Your quirks are your sex appeal.
Good news, weirdos, interesting people, and everyone who is not currently a supermodel: being “unique” may have more to do with your romantic success than your general hotness rating.
Writing about their findings for the New York Times this weekend, University of Texas-Austin scientists Paul W. Eastwick and Lucy L. Hunt lay it out. Desirability is based on two metrics: “mate value” and “uniqueness.” Mate value, they explain, “is predicated on people’s ability to reach some degree of consensus about one another’s desirable qualities.” It’s about the majority — if most people agree, upon first meeting, that Lauren/David/Steven/Kyle has “high amounts of attractiveness,” than Lauren/David/Steven/Kyle has high mate value.
And it’s true, as confirmed by anyone who’s been to a party, or to a middle school: some people do “generally inspire swooning, others polite indifference, and others avoidance.” But there’s hope for those who fall in the “polite indifference” and “avoidance” camps — their uniqueness factor.

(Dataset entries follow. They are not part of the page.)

Machine-learning estimates:

ML-r²SCAN+rVV10 with HSE06 band edges run on Fm-3m Pt(110)/Imma Zn2SnO4(001) [spinel (100)] (remark: this method failed a lab check) finished: Schottky barrier Φn = 0.68 eV
ML-r²SCAN+rVV10 with HSE06 band edges run on Fm-3m ThN(100)/P-3m1 MgBr2(0001) (remark: this method failed a lab check) finished: Schottky barrier Φn = 0.02 eV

Estimates, from a fitted model

compound | ML-estimated band gap [electronvolts]
Zn0.4Cd0.6Sb: 0.48
Bi2S2.94O0.06: 1.23
P0.92As0.08I3: 2.29
KNb2O7Y: 3.63
Y0.9Gd0.1LuO3: 5.93
GeS0.06Se0.94: 1.21
K6Ta1.39Nb2.61S25: 1.96
S2SrZn: 3.31
Cs2AgBiBr2.34I3.66: 2.06
Na0.1Ag0.9Se3I: 1.65
Rb2AgBiI6: 1.76
Sc0.04Sn0.96S2: 2.10
Cs1.8Rb0.2PdBr4F2: 1.58
YCl0.9Zn0.1O: 5.68
H3O5SbSr: 4.26
HfO3Pd: 1.99
Si0.98Ge0.02Te: 0.97
In3Pb2Se2: 0.37
Cu4O10S2.94W0.06: 3.28
BrGeO: 3.81
HfSe7Sr3: 1.58
NiS1.2Se0.8: 0.27
HMnO5Ti: 1.96
Ag3AlNaO4: 1.94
Estimates, from a fitted model

Columns: ML-estimated dielectric constant ε_∞; ML-estimated bulk modulus [GPa]; ML-estimated modulus of rigidity [gigapascals]
Si0.3N0.7 = 4.6, 276, 241
BeSe$_{0.2}$Te$_{0.8}$ = 6.5, 71, 44.0
NaCo(MoS4)2 = 7.1, 26.5, 15.2
Hg$_3$Br$_2$O$_8$ = 3.9, 36.0, 13.0
HO3 = 2.7, 8.3, 7.2
WSe1.95O0.05 = 12, 50, 36.7
Ga2SiO5 = 3.0, 147, 77
SbO = 7.4, 37.7, 24.8
HgS$_{0.94}$Te$_{0.06}$ = 9, 55, 14.9
phosphorus pentachloride = 3.3, 7.5, 4.45
MgSc2PbSe5 = 8, 58, 29.9
K$_2$Cd$_2$CuP$_6$O$_{19}$ = 2.6, 50.0, 29.1
Cl$_{0.97}$S$_{0.03}$F$_3$ = 2.6, 9.8, 5.4
GaAgS$_3$O$_8$ = 3.2, 34.5, 18.2
I$_3$N = 7.1, 8.4, 5.3
Cd3As1.02P0.98 = 15, 60, 24.1
Zr$_2$F$_6$ = 3.1, 40.6, 26.8
Li$_{0.97}$Rb$_{0.03}$F = 1.9, 65, 44.1
SnN$_2$O$_6$ = 2.9, 19.8, 10.9
LaO$_4$Sb = 3.8, 111, 49.3
Zn$_3$N$_4$ = 6.1, 113, 51
Hf$_{0.46}$Y$_{0.54}$O$_{1.9}$ = 4.0, 171, 95
Zr$_{0.2}$Hf$_{0.8}$Br$_{3.1}$ [P6$_3$/mcm] = 7.4, 16.6, 9.1
La$_2$Pr$_4$MnSe$_6$O$_4$ = 6.6, 79, 36.3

Uniqueness is “the degree to which someone rates a specific person as lower or higher than the person’s consensus value.” A unique person inspires strong feelings, both positive and negative. “Even if Neil is a 6 on average,” the researchers write, “certain women may vary in their impressions of him. Amanda fails to be charmed by his obscure literary references and thinks he is a 3. Yet Eileen thinks he is a 9; she finds his allusions captivating.” By being his literary-alluding self, Neil alienated Amanda, but he seduced Eileen. And sometimes, all you need is one (I hope he likes Eileen, though).
Eastwick and Hunt, who published their findings this month in the Journal of Personality and Social Psychology, go on to point out that most romantic relationships don’t take off the second a couple-to-be locks eyes. “The vast majority of us get to know our romantic partners slowly, gradually, over time,” they say. That’s great news for the Neils among us: as people move past first impressions and into deeper relationships, mate value evaporates and uniqueness takes over.
When researchers asked 129 undergrads to rate each others’ desirability at both the beginning and the end of the semester, they found consensus dropped and uniqueness increased. When they looked at people who already knew each other well, they found any semblance of mate value had evaporated altogether: consensus was virtually zero. When you’re close to someone, it’s not your face that matters; it’s your encyclopedic knowledge of John Waters movies.
So the moral here is be yourself! Get to know people. Don’t hide your light (or your obscure literary allusions/bad puns/passion for the 1986 Celtics) under a bushel — your quirks are your sex appeal. Unless you’re very beautiful. Then it’s also your face.